1. A lens assembly comprising:

a lens module having a top portion and a stand extending from the top portion;

a housing having an upper edge connected to the top portion of the lens module, wherein the stand of the lens module passes through the housing;

a circuit board module connected to the stand, wherein the housing is located between the top portion of the lens module and the circuit board module; and

a first adhesive configured to fix the stand, the housing and the circuit board module.

2. The lens assembly according to claim 1, further comprising a second adhesive disposed between the top portion of the lens module and the upper edge of the housing.

3. The lens assembly according to claim 1, wherein the circuit board module comprises a circuit board, a gap is formed between a lower edge of the housing and the circuit board, and the first adhesive is filled into an attaching space formed by the stand, the housing, and the circuit board through the gap.

4. The lens assembly according to claim 3, wherein the circuit board module further comprises an image sensor disposed on the circuit board, the top portion of the lens module faces the image sensor through a hole of the housing, and the image sensor is disposed in the attaching space.

5. The lens assembly according to claim 1, wherein an orthogonal projection of the stand on the circuit board module has an open profile.

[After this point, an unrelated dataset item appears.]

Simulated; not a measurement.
{"material": "Ti₂Pd₃ on AlGaAs₂(001)", "family": "metallic compounds on III–V and II–VI semiconductors", "design": {"semiconductor": "AlGaAs2", "face": "(001)", "contact": "Ti2Pd3"}, "name": "Ti₂Pd₃ on AlGaAs₂(001)", "semiconductor": "AlGaAs2", "semiconductor_face": "(001)", "contact": "Ti2Pd3", "contact_structure": "relaxed from COD 1522188", "contact_space_group": "Cmcm", "spin": "none, so any magnetic order is left out", "terminating_element": null, "segregated_element": null, "method": "Periodic cells of alternating semiconductor and contact, each with two interfaces and its own orientation of the contact, which takes the strain. The learned potential PET-MAD chose each cell's endings and arrangement. Our DFT code then relaxed all but the semiconductor's middle in r²SCAN (PAW, 480 eV). A barrier joins r²SCAN's Fermi level to the bulk's HSE06 band edges through the electrostatic potential in that middle, with spin–orbit coupling in the valence edge. It and the interface energy are means of the cell's two interfaces. The interface energy is against the bulk semiconductor and the strained contact, whose strain energy is the learned potential's, at the chemical potentials given, which are in the middle of any range that is left free, and against the pure element for any added atoms. That with no reservoir has each cell at the potentials that favour it least, of those that the two crystals allow with the difference between the two mixed elements held as given. A relaxation has settled once its forces are under 0.12 eV/Å and the next step promises under 0.03 eV, or once they are under 0.35 eV/Å and two steps have gained under 0.03 eV.", "check_against_measurements": {"summary": "This method failed its comparison with measurements on such contacts. Against 47 published barriers of cleanly laid contacts on III–V crystals, nearly all pure metals and two on an antimony-covered face, it was 0.30 eV off (root mean square), and 0.19 eV too low on average. The difference between two contacts on one crystal was 0.22 eV off, which is worse than the 0.17 eV of predicting none, though the difference between two semiconductors under one metal did beat that. These compounds, the ordered alloys and interface energies are unchecked. So these values are this method's, and aren't known to be a real contact's.", "properties": {}}, "notes": ["arsenic's chemical potential is against its layers as r²SCAN relaxed them, which lie much further apart than in grey arsenic", "every interface is clean and at 0 K; the search lets the outer 3 to 4 Å of each crystal mix, which for a reactive metal can take up most or all of the contact, as that may be only 11 Å thick", "the search is short and can miss the lowest arrangement, and the barriers have no image lowering or band bending", "the k-mesh is shifted to leave out the zone's centre, so states at a band's very edge aren't sampled; a negative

6. The lens assembly according to claim 1, wherein the stand comprises a plurality of pillars extending from the top portion, the circuit board module has a plurality of blind holes, and the pillars are respectively assembled into the blind holes.

7. The lens assembly according to claim 6, wherein an area located on the circuit board module and surrounded by the pillars is filled with the first adhesive.

8. The lens assembly according to claim 1, wherein the stand is a wall extending from the top portion, the circuit board module has a blind slot, and the wall is assembled to the blind slot.

9. The lens assembly according to claim 8, wherein the stand has a breach, and an area located on the circuit board module and surrounded by the stand is filled with the first adhesive through the breach.

10. A manufacturing method of a lens module configured to manufacture the lens assembly according to claim 1, the manufacturing method comprising:

arranging the stand of the lens module to pass through the housing, wherein the top portion of the lens module is connected to the upper edge of the housing, and the stand of the lens module leans against the circuit board module; and

fixing the stand and the housing on the circuit board module by the first adhesive through an underfill packaging technique.

11. The manufacturing method according to claim 10, further comprising:

arranging an image sensor on a circuit board through a ball grid array technique to form the circuit board module.

12. The manufacturing method according to claim 10, further comprising:

when the stand passes through the housing, the top portion and the upper edge of the housing are adhered by a second adhesive.

13. The manufacturing method according to claim 12, wherein the top portion and the upper edge of the housing are adhered by the second adhesive through a pre-curing technique.

14. The manufacturing method according to claim 10, wherein the stand comprises a plurality of pillars extending from the top portion, and the manufacturing method further comprises:

filling the first adhesive into an area located on the circuit board module and surrounded by the pillars when the underfill packaging technique is performed.

15. The manufacturing method according to claim 10, wherein the stand has a breach, and the manufacturing method further comprises:

filling the first adhesive into an area located on the circuit board module and surrounded by the stand through the breach when the underfill packaging technique is performed.